What is needed =>
In the forum thread about the weight (lambda) value for image level adaptation, what number is "num_output" set to in the layer named "dc_ip3"?

Exercise text =>
Weight (lambda) value for image level adaptation and hyperparameter request

Question

Weight (lambda) value for image level adaptation and hyperparameter request

sehyun03 opened this issue 5 years ago · comments

Hi I found weight value for image level adaptation loss on "train.prototext" set to 1.0, which is not consistent with your paper(all lambda set to 0.1).

layer {
  name: "da_conv_loss"
  type: "SoftmaxWithLoss"
  bottom: "da_score_ss"
  bottom: "da_label_ss_resize"
  top: "da_conv_loss"
  loss_param {
    ignore_label: 255
    normalize: 1
  }
  propagate_down: 1
  propagate_down: 0
  loss_weight: 1
}

Also "lr_mult" for instance level domain classifier have 10 times more value than other conv of fc.

layer {
  name: "dc_ip3"
  type: "InnerProduct"
  bottom: "dc_ip2"
  top: "dc_ip3"
  param {
    lr_mult: 10
  }
  param {
    lr_mult: 20
  }
  inner_product_param {
    num_output: 1
    weight_filler {
      type: "gaussian"
      # std: 0.3
      std: 0.05
    }
    bias_filler {
      type: "constant"
    }
  }
}

Can you provide exact hyperparameters on "loss_weight", "lr_mult", "gradient_scaler_param" you used on your paper?
It would be appriciated to get the hypereparameters for each setting(image level DA, image + instance level DA, image + instance level DA + consistency loss) and dataset(sim10k->cityscapes, cityscapes->citysacpes_foggy, kitty <-> cityscapes). Thank you.

JeromeMutgeert · Answer 1 · Tue Feb 19 2019 22:07:20 GMT+0800 (China Standard Time)

Supplied entries =>

# Properties predicted by machine learning (not first-principles results)

When amorphous Si50Mg50 oxynitride with 7% N is calculated with an ML model of a learned potential, the ρ is 2.67 g/cm3.
We ran an ML model of a learned potential on amorphous Si$_{0.41}$Al$_{0.22}$Ta$_{0.21}$Sc$_{0.16}$O$_{1.748}$N$_{0.112}$ and found that its ρ is 3.86 g/cm3.
We ran an ML model of a learned potential on amorphous Ge$_{36}$Ga$_{12}$Si$_{12}$Se$_{40}$ and found that its ρ is 4.45 g/cm3.
We ran an ML model of a learned potential on amorphous 57MgO–39.4SiO$_2$–3.6Ta$_2$O$_5$ (mol%) and found that its ρ is 3.25 g/cm3.
When amorphous Ta73Al20La7 oxide is calculated with an ML model of a learned potential, the ρ is 6.09 g/cm3.
When amorphous 48.4SrO–24.2Al$_2$O$_3$–27.3SiO$_2$ (mol%) is calculated with an ML model of a learned potential, the ρ is 3.44 g/cm3.
When amorphous As$_{25}$Si$_8$Se$_{67}$ is calculated with an ML model of a learned potential, the ρ is 3.93 g/cm3.
When amorphous Si$_{0.85}$La$_{0.15}$O$_{1.128}$N$_{0.531}$ is calculated with an ML model of a learned potential, the ρ is 3.25 g/cm3.
We ran an ML model of a learned potential on amorphous Ge$_{14}$Si$_7$As$_9$Te$_{59}$Se$_{11}$ and found that its ρ is 4.94 g/cm3.
We ran an ML model of a learned potential on amorphous Sb$_{25}$S$_{54}$Ga$_{21}$ and found that its ρ is 4.07 g/cm3.
We ran an ML model of a learned potential on amorphous 54SiO$_2$–26.3Al$_2$O$_3$–19.7La$_2$O$_3$ (mol%) and found that its ρ is 3.72 g/cm3.
We ran an ML model of a learned potential on amorphous As$_{24}$S$_{76}$ and found that its ρ is 2.56 g/cm3.
We ran an ML model of a learned potential on amorphous 63.3SiO$_2$–22.2Ta$_2$O$_5$–10.1TiO$_2$–4.4Y$_2$O$_3$ (mol%) and found that its ρ is 4.20 g/cm3.
When amorphous 88.9SiO$_2$–7.2Sc$_2$O$_3$–3.9Ta$_2$O$_5$ (mol%) is calculated with an ML model of a learned potential, the ρ is 2.66 g/cm3.
We ran an ML model of a learned potential on amorphous Ge$_{22}$Ga$_9$Se$_{50}$Te$_{19}$ and found that its ρ is 4.54 g/cm3.
When amorphous Si$_{0.58}$Y$_{0.23}$Al$_{0.19}$O$_{1.258}$N$_{0.355}$ is calculated with an ML model of a learned potential, the ρ is 3.29 g/cm3.
We ran an ML model of a learned potential on amorphous Ge$_{47}$Si$_9$Sb$_6$S$_{28}$Te$_{10}$ and found that its ρ is 4.02 g/cm3.
When amorphous As9Sb8Se83 is calculated with an ML model of a learned potential, the ρ is 4.38 g/cm3.
We ran an ML model of a learned potential on amorphous 72.6SiO$_2$–21Sc$_2$O$_3$–6.4La$_2$O$_3$ (mol%) and found that its ρ is 3.16 g/cm3.
When amorphous Sr$_{0.59}$Si$_{0.32}$Y$_{0.09}$O$_{0.993}$N$_{0.248}$ is calculated with an ML model of a learned potential, the ρ is 4.07 g/cm3.
We ran an ML model of a learned potential on amorphous Si$_{0.59}$Ta$_{0.22}$Y$_{0.19}$O$_{1.008}$N$_{0.672}$ and found that its ρ is 4.62 g/cm3.
We ran an ML model of a learned potential on amorphous Si10Ge22Te53Se15 and found that its ρ is 4.75 g/cm3.
We ran an ML model of a learned potential on amorphous 71.8SiO$_2$–26.3La$_2$O$_3$–1.9Y$_2$O$_3$ (mol%) and found that its ρ is 4.22 g/cm3.
When amorphous Se oxynitride with 27% N is calculated with an ML model of a learned potential, the ρ is 3.78 g/cm3.
When amorphous Ge$_{14}$Ga$_8$S$_{60}$Se$_{18}$ is calculated with an ML model of a learned potential, the ρ is 2.84 g/cm3.
We ran an ML model of a learned potential on amorphous Si$_{22}$Sb$_{17}$Ge$_{50}$Se$_{11}$ and found that its ρ is 4.73 g/cm3.
When amorphous Si$_{0.91}$Ti$_{0.09}$O$_{1.381}$N$_{0.413}$ is calculated with an ML model of a learned potential, the ρ is 2.51 g/cm3.
When amorphous Si$_{0.53}$Al$_{0.43}$Y$_{0.04}$O$_{1.135}$N$_{0.42}$ is calculated with an ML model of a learned potential, the ρ is 2.85 g/cm3.
When amorphous 52.9GeO$_2$–25Al$_2$O$_3$–22.1Ta$_2$O$_5$ (mol%) is calculated with an ML model of a learned potential, the ρ is 4.50 g/cm3.
When amorphous Sb36Ge12Si10Te42 is calculated with an ML model of a learned potential, the ρ is 5.46 g/cm3.
We ran an ML model of a learned potential on amorphous 40Y$_2$O$_3$–31Al$_2$O$_3$–29Sc$_2$O$_3$ (mol%) and found that its ρ is 4.19 g/cm3.
We ran an ML model of a learned potential on amorphous Si$_{0.52}$Y$_{0.32}$Ti$_{0.16}$O$_{1.271}$N$_{0.38}$ and found that its ρ is 3.70 g/cm3.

According to ML-r²SCAN, Ag5Zn4Al2 in C2/m has a bulk resistivity times mean free path along the axis where the product is largest of 14.3 ×10⁻¹⁶ Ω m².
At the ML-r²SCAN level, Sr8CuGa2 in C2/m shows a bulk resistivity times mean free path along the axis where the product is largest of 73 ×10⁻¹⁶ Ω m².
According to ML-r²SCAN, CaAuZnMg2 in Imm2 has a bulk resistivity times mean free path along the axis where the product is largest of 12.2 ×10⁻¹⁶ Ω m².
According to ML-r²SCAN, NiAg2 in C2/m has a bulk resistivity times mean free path along the axis where the product is largest of 13.2 ×10⁻¹⁶ Ω m².
At the ML-r²SCAN level, MgTa2HgO2 in R-3m shows a bulk resistivity times mean free path along the axis where the product is largest of 110 ×10⁻¹⁶ Ω m².
At the ML-r²SCAN level, Zr2TaB6 in P6/mmm shows a bulk resistivity times mean free path along the axis where the product is largest of 10.6 ×10⁻¹⁶ Ω m².
At the ML-r²SCAN level, AgCo4As2 in P42/mnm shows a bulk resistivity times mean free path along the axis where the product is largest of 24.8 ×10⁻¹⁶ Ω m².
At the ML-r²SCAN level, Ba3Cu8Ga6 in Fmmm shows a bulk resistivity times mean free path along the axis where the product is largest of 23.4 ×10⁻¹⁶ Ω m².
According to ML-r²SCAN, MnPdAu in P1 has a bulk resistivity times mean free path along the axis where the product is largest of 24.0 ×10⁻¹⁶ Ω m².
According to ML-r²SCAN, Tb2Ir5Ge4 in Fmmm has a bulk resistivity times mean free path along the axis where the product is largest of 39.5 ×10⁻¹⁶ Ω m².
According to ML-r²SCAN, Y3NiAl3Ge2 in P-62m has a bulk resistivity times mean free path along the axis where the product is largest of 25.7 ×10⁻¹⁶ Ω m².
According to ML-r²SCAN, Hf2IrPt in Cmcm has a bulk resistivity times mean free path along the axis where the product is largest of 42.0 ×10⁻¹⁶ Ω m².
According to ML-r²SCAN, ZrTe in Pnma has a bulk resistivity times mean free path along the axis where the product is largest of 60 ×10⁻¹⁶ Ω m².
According to ML-r²SCAN, HfVGa2 in P4/mmm has a bulk resistivity times mean free path along the axis where the product is largest of 21.0 ×10⁻¹⁶ Ω m².
At the ML-r²SCAN level, Sr2Pd6Si3 in P-62m shows a bulk resistivity times mean free path along the axis where the product is largest of 25.5 ×10⁻¹⁶ Ω m².
According to ML-r²SCAN, PtNbRhIr in Imm2 has a bulk resistivity times mean free path along the axis where the product is largest of 14.0 ×10⁻¹⁶ Ω m².
At the ML-r²SCAN level, MgSn4Ge in Pmmm shows a bulk resistivity times mean free path along the axis where the product is largest of 24.9 ×10⁻¹⁶ Ω m².
According to ML-r²SCAN, Ca8Ga7Bi3Rh12Au9 in P-3m1 has a bulk resistivity times mean free path along the axis where the product is largest of 59 ×10⁻¹⁶ Ω m².
According to ML-r²SCAN, MoIr3 in Pmmn has a bulk resistivity times mean free path along the axis where the product is largest of 12.7 ×10⁻¹⁶ Ω m².
According to ML-r²SCAN, ScGa4 in I4/mmm has a bulk resistivity times mean free path along the axis where the product is largest of 23.5 ×10⁻¹⁶ Ω m².
At the ML-r²SCAN level, AlNi2Pt8 in C2/m shows a bulk resistivity times mean free path along the axis where the product is largest of 16.3 ×10⁻¹⁶ Ω m².
According to ML-r²SCAN, Sr2Zn15Au2 in R-3m has a bulk resistivity times mean free path along the axis where the product is largest of 18.0 ×10⁻¹⁶ Ω m².
At the ML-r²SCAN level, TbMn4Fe8 in I4/mmm shows a bulk resistivity times mean free path along the axis where the product is largest of 26.0 ×10⁻¹⁶ Ω m².
According to ML-r²SCAN, La2Rh4IrB4 in Fmmm has a bulk resistivity times mean free path along the axis where the product is largest of 33.1 ×10⁻¹⁶ Ω m².
At the ML-r²SCAN level, ZrNbPdAg in P4mm shows a bulk resistivity times mean free path along the axis where the product is largest of 16.1 ×10⁻¹⁶ Ω m².
According to ML-r²SCAN, BaYIn6 in Pbam has a bulk resistivity times mean free path along the axis where the product is largest of 25.8 ×10⁻¹⁶ Ω m².
According to ML-r²SCAN, La3Zn2Cu9 in Immm has a bulk resistivity times mean free path along the axis where the product is largest of 23.0 ×10⁻¹⁶ Ω m².
According to ML-r²SCAN, Ca2Ga13Re3Rh in Ama2 has a bulk resistivity times mean free path along the axis where the product is largest of 46.2 ×10⁻¹⁶ Ω m².
At the ML-r²SCAN level, La2Pd3Au4 in P-6m2 shows a bulk resistivity times mean free path along the axis where the product is largest of 29.3 ×10⁻¹⁶ Ω m².
At the ML-r²SCAN level, YAuZnAl2 in I4122 shows a bulk resistivity times mean free path along the axis where the product is largest of 17.0 ×10⁻¹⁶ Ω m².
At the ML-r²SCAN level, Ta3Nb3SnPtC2 in Cmcm shows a bulk resistivity times mean free path along the axis where the product is largest of 37.6 ×10⁻¹⁶ Ω m².
At the ML-r²SCAN level, CrRh6Pt in P4/mmm shows a bulk resistivity times mean free path along the axis where the product is largest of 6.9 ×10⁻¹⁶ Ω m².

Machine-learning estimates for known or invented materials (not calculations):

We ran ML-HSE06 + spin-orbit coupling on the In₀.₁₂₅Al₀.₁₂₅Ga₀.₇₅As/Al₀.₃₇₅In₀.₆₂₅As heterojunction (substrate: InP(001)) (remark: this method failed a lab check) and found that its conduction band offset of the second layer with respect to the first layer is 0.1 eV. When the Ge₀.₁₅₆₂₅Si₀.₈₄₃₇₅/Ge₀.₁₂₅Si₀.₈₇₅ heterojunction (substrate: Sn(001)) is calculated with ML-HSE06 + spin-orbit coupling (remark: this method failed a lab check), the conduction band offset of the second layer with respect to the first layer is 0.0 eV. We ran ML-HSE06 + spin-orbit coupling on the CdSe₀.₁₂₅S₀.₈₇₅/In₀.₆₂₅Al₀.₁₂₅Ga₀.₂₅As₀.₀₆₂₅P₀.₉₃₇₅ heterojunction (substrate: In₀.₃₇₅Al₀.₆₂₅As(001)) (remark: this method failed a lab check) and found that its conduction band offset of the second layer with respect to the first layer is 0.5 eV. When the Ga₀.₁₈₇₅In₀.₈₁₂₅P/Cd₀.₄₃₇₅Hg₀.₅₆₂₅S heterojunction (substrate: Hg₀.₁₂₅Cd₀.₈₇₅S(001)) is calculated with ML-HSE06 + spin-orbit coupling (remark: this method failed a lab check), the conduction band offset of the second layer with respect to the first layer is -0.8 eV. When the Al₀.₈₇₅Ga₀.₁₂₅As₀.₅₆₂₅P₀.₄₃₇₅/Ge₀.₄₀₆₂₅Si₀.₅₉₃₇₅ heterojunction (substrate: Si₀.₂₅Ge₀.₇₅(110)) is calculated with ML-HSE06 + spin-orbit coupling (remark: this method failed a lab check), the conduction band offset of the second layer with respect to the first layer is -0.1 eV. We ran ML-HSE06 + spin-orbit coupling on the Cd₀.₉₃₇₅Hg₀.₀₆₂₅S/Ge₀.₉₃₇₅Si₀.₀₆₂₅ heterojunction (substrate: AlP(001)) (remark: this method failed a lab check) and found that its conduction band offset of the second layer with respect to the first layer is 0.6 eV. When the In₀.₀₆₂₅Al₀.₉₃₇₅As₀.₆₈₇₅P₀.₃₁₂₅/Mg₀.₈₇₅Zn₀.₁₂₅S heterojunction (substrate: InAs(001)) is calculated with ML-HSE06 + spin-orbit coupling (remark: this method failed a lab check), the conduction band offset of the second layer with respect to the first layer is 0.5 eV. We ran ML-HSE06 + spin-orbit coupling on MgS0.4375Se0.5625/Cd0.25Mg0.75S on ZnSe(001) (remark: this method failed a lab check) and found that its conduction band offset of the second layer with respect to the first layer is -0.4 eV. We ran ML-HSE06 + spin-orbit coupling on InAs0.125P0.875/In0.0625Ga0.9375Sb on Al0.1875Ga0.8125Sb(001) (remark: this method failed a lab check) and found that its conduction band offset of the second layer with respect to the first layer is 0.4 eV. We ran ML-HSE06 + spin-orbit coupling on the Cd₀.₃₁₂₅Zn₀.₆₈₇₅S/Al₀.₂₅Ga₀.₇₅As₀.₅₆₂₅Sb₀.₄₃₇₅ heterojunction (substrate: InP(001)) (remark: this method failed a lab check) and found that its conduction band offset of the second layer with respect to the first layer is 0.3 eV. When the Ga₀.₆₈₇₅In₀.₃₁₂₅Sb/aluminum antimonide heterojunction (substrate: GaP₀.₈₁₂₅Sb₀.₁₈₇₅(001)) is calculated with ML-HSE06 + spin-orbit coupling (remark: this method failed a lab check), the conduction band offset of the second layer with respect to the first layer is 0.0 eV. We ran ML-HSE06 + spin-orbit coupling on the Al₀.₃₁₂₅In₀.₆₈₇₅As/Ga₀.₄₃₇₅Al₀.₅₆₂₅Sb heterojunction (substrate: In₀.₆₈₇₅Ga₀.₃₁₂₅As(001)) (remark: this method failed a lab check) and found that its conduction band offset of the second layer with respect to the first layer is 0.8 eV. We ran ML-HSE06 + spin-orbit coupling on GaAs0.125Sb0.875/In0.625Al0.375As0.6875Sb0.3125 on In0.6875Ga0.3125As(001) (remark: this method failed a lab check) and found that its conduction band offset of the second layer with respect to the first layer is -0.3 eV. When the Ga₀.₄₃₇₅In₀.₅₆₂₅As/Cd₀.₃₁₂₅Zn₀.₆₈₇₅Se heterojunction (substrate: Zn₀.₆₂₅Cd₀.₃₇₅Se(001)) is calculated with ML-HSE06 + spin-orbit coupling (remark: this method failed a lab check), the conduction band offset of the second layer with respect to the first layer is 0.4 eV. When the Mg₀.₇₅Cd₀.₂₅Se/Al₀.₄₃₇₅Ga₀.₅₆₂₅As₀.₃₁₂₅Sb₀.₆₈₇₅ heterojunction (substrate: InP(110)) is calculated with ML-HSE06 + spin-orbit coupling (remark: this method failed a lab check), the conduction band offset of the second layer with respect to the first layer is 0.3 eV. When In0.5Ga0.5As0.9375Sb0.0625/In0.25Ga0.75As0.6875Sb0.3125 on GaAs(110) is calculated with ML-HSE06 + spin-orbit coupling (remark: this method failed a lab check), the conduction band offset of the second layer with respect to the first layer is 0.2 eV. We ran ML-HSE06 + spin-orbit coupling on the In₀.₃₁₂₅Ga₀.₆₈₇₅As₀.₃₇₅Sb₀.₆₂₅/GaSb₀.₁₂₅As₀.₈₇₅ heterojunction (substrate: In₀.₂₅Ga₀.₇₅As(001)) (remark: this method failed a lab check) and found that its conduction band offset of the second layer with respect to the first layer is -0.2 eV. We ran ML-HSE06 + spin-orbit coupling on the cadmium sulfide/Hg₀.₂₅Mg₀.₇₅S₀.₇₅Te₀.₂₅ heterojunction (substrate: Ge(110)) (remark: this method failed a lab check) and found that its conduction band offset of the second layer with respect to the first layer is 0.4 eV. When In0.9375Al0.0625As/Hg0.6875Zn0.3125S0.0625Se0.5625Te0.375 on GaSb(001) is calculated with ML-HSE06 + spin-orbit coupling (remark: this method failed a lab check), the conduction band offset of the second layer with respect to the first layer is -0.2 eV. We ran ML-HSE06 + spin-orbit coupling on the Ge₀.₇₅Si₀.₂₅/Ge₀.₂₅Si₀.₇₅ heterojunction (substrate: GaAs(110)) (remark: this method failed a lab check) and found that its conduction band offset of the second layer with respect to the first layer is -0.3 eV. We ran ML-HSE06 + spin-orbit coupling on the Al₀.₂₅Ga₀.₇₅As₀.₈₇₅Sb₀.₁₂₅/indium phosphide heterojunction (substrate: Ge(001)) (remark: this method failed a lab check) and found that its conduction band offset of the second layer with respect to the first layer is -0.3 eV. When the Zn₀.₅₆₂₅Mg₀.₄₃₇₅S₀.₆₈₇₅Se₀.₃₁₂₅/zinc selenide heterojunction (substrate: Ge(001)) is calculated with ML-HSE06 + spin-orbit coupling (remark: this method failed a lab check), the conduction band offset of the second layer with respect to the first layer is -0.2 eV. When the Ga₀.₈₇₅Al₀.₁₂₅As/In₀.₄₃₇₅Al₀.₁₂₅Ga₀.₄₃₇₅P heterojunction (substrate: InAs(110)) is calculated with ML-HSE06 + spin-orbit coupling (remark: this method failed a lab check), the conduction band offset of the second layer with respect to the first layer is 0.3 eV. We ran ML-HSE06 + spin-orbit coupling on the Ga₀.₆₈₇₅In₀.₃₁₂₅P/germanium heterojunction (substrate: AlAs(001)) (remark: this method failed a lab check) and found that its conduction band offset of the second layer with respect to the first layer is -0.3 eV.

{"compound": "a-B30.5Al11.8O46.2N11.5", "method": "ML-r2SCAN with HSE06's shift", "remark": "a learned potential made the glass; this method failed a lab check", "estimated Tauc gap energy E_T [eV]": 5.73}
{"compound": "a-Ga22.9W13.5O41.4N22.3", "method": "ML-r2SCAN with HSE06's shift", "remark": "a learned potential made the glass; this method failed a lab check", "estimated Tauc gap energy E_T [eV]": 3.34}
{"compound": "a-Sn21.4W7.2Ga2.8O68.6", "method": "ML-r2SCAN with HSE06's shift", "remark": "a learned potential made the glass; this method failed a lab check", "estimated Tauc gap energy E_T [eV]": 3.38}
{"compound": "a-Si20.1Ca9.1Na4.6Ta4.2O62", "method": "ML-r2SCAN with HSE06's shift", "remark": "a learned potential made the glass; this method failed a lab check", "estimated Tauc gap energy E_T [eV]": 5.66}
{"compound": "amorphous silicon-arsenic (67 at.% Si and 33 at.% As)", "method": "ML-r2SCAN with HSE06's shift", "remark": "a learned potential made the glass; this method failed a lab check", "estimated Tauc gap energy E_T [eV]": 1.34}
{"compound": "a-Al14.7Ti13.2Hf7.9O64.2", "method": "ML-r2SCAN with HSE06's shift", "remark": "a learned potential made the glass; this method failed a lab check", "estimated Tauc gap energy E_T [eV]": 4.27}
{"compound": "amorphous Al56B44 oxynitride with 30% N", "method": "ML-r2SCAN with HSE06's shift", "remark": "a learned potential made the glass; this method failed a lab check", "estimated Tauc gap energy E_T [eV]": 5.29}
{"compound": "amorphous Ti48Zr41Hf11 oxide", "method": "ML-r2SCAN with HSE06's shift", "remark": "a learned potential made the glass; this method failed a lab check", "estimated Tauc gap energy E_T [eV]": 4.23}
{"compound": "a-Ga18.8Sr7.7P7.7La4.2O61.5", "method": "ML-r2SCAN with HSE06's shift", "remark": "a learned potential made the glass; this method failed a lab check", "estimated Tauc gap energy E_T [eV]": 4.97}
{"compound": "a-Ta28.3La1.5O64.6N5.6", "method": "ML-r2SCAN with HSE06's shift", "remark": "a learned potential made the glass; this method failed a lab check", "estimated Tauc gap energy E_T [eV]": 4.14}
{"compound": "amorphous B50K30Hf13Y7 oxide", "method": "ML-r2SCAN with HSE06's shift", "remark": "a learned potential made the glass; this method failed a lab check", "estimated Tauc gap energy E_T [eV]": 6.17}
{"compound": "amorphous Ge11S89", "method": "ML-r2SCAN with HSE06's shift", "remark": "a learned potential made the glass; this method failed a lab check", "estimated Tauc gap energy E_T [eV]": 2.46}
{"compound": "a-Si15.2Y9.6B7.4Al4.8O63", "method": "ML-r2SCAN with HSE06's shift", "remark": "a learned potential made the glass; this method failed a lab check", "estimated Tauc gap energy E_T [eV]": 6.55}
{"compound": "amorphous strontium-indium-sulfur (38 at.% Sr, 5 at.% In and 57 at.% S)", "method": "ML-r2SCAN with HSE06's shift", "remark": "a learned potential made the glass; this method failed a lab check", "estimated Tauc gap energy E_T [eV]": 2.93}
{"compound": "a-Al15.8Hf11.3Y10.6O62.3", "method": "ML-r2SCAN with HSE06's shift", "remark": "a learned potential made the glass; this method failed a lab check", "estimated Tauc gap energy E_T [eV]": 5.74}
{"compound": "a-B16.9Zn16.5Si8.7Sc1.3O47.6N9.1", "method": "ML-r2SCAN with HSE06's shift", "remark": "a learned potential made the glass; this method failed a lab check", "estimated Tauc gap energy E_T [eV]": 4.50}
{"compound": "amorphous Si₀.₇₉Zr₀.₁₄P₀.₀₇O₂.₀₄", "method": "ML-r2SCAN with HSE06's shift", "remark": "a learned potential made the glass; this method failed a lab check", "estimated Tauc gap energy E_T [eV]": 6.16}
{"compound": "amorphous Ta₀.₄₃Nb₀.₂₉P₀.₂₈O₂.₅", "method": "ML-r2SCAN with HSE06's shift", "remark": "a learned potential made the glass; this method failed a lab check", "estimated Tauc gap energy E_T [eV]": 4.37}
{"compound": "amorphous indium-germanium-tellurium-selenium (12 at.% In, 29 at.% Ge, 30 at.% Te and 29 at.% Se)", "method": "ML-r2SCAN with HSE06's shift", "remark": "a learned potential made the glass; this method failed a lab check", "estimated Tauc gap energy E_T [eV]": 0.74}
{"compound": "a-B24.4Si11K3.9O60.6", "method": "ML-r2SCAN with HSE06's shift", "remark": "a learned potential made the glass; this method failed a lab check", "estimated Tauc gap energy E_T [eV]": 7.59}
{"compound": "a-Ta25.6B4.2O70.2", "method": "ML-r2SCAN with HSE06's shift", "remark": "a learned potential made the glass; this method failed a lab check", "estimated Tauc gap energy E_T [eV]": 4.71}
{"compound": "amorphous In59Sn36Ge5 oxide", "method": "ML-r2SCAN with HSE06's shift", "remark": "a learned potential made the glass; this method failed a lab check", "estimated Tauc gap energy E_T [eV]": 2.13}
{"compound": "amorphous Hf65Zr14Ta12Si9 oxide", "method": "ML-r2SCAN with HSE06's shift", "remark": "a learned potential made the glass; this method failed a lab check", "estimated Tauc gap energy E_T [eV]": 5.11}
{"compound": "amorphous germanium-tellurium-sulfur (30 at.% Ge, 41 at.% Te and 29 at.% S)", "method": "ML-r2SCAN with HSE06's shift", "remark": "a learned potential made the glass; this method failed a lab check", "estimated Tauc gap energy E_T [eV]": 0.80}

Response area =>
It is set to 1.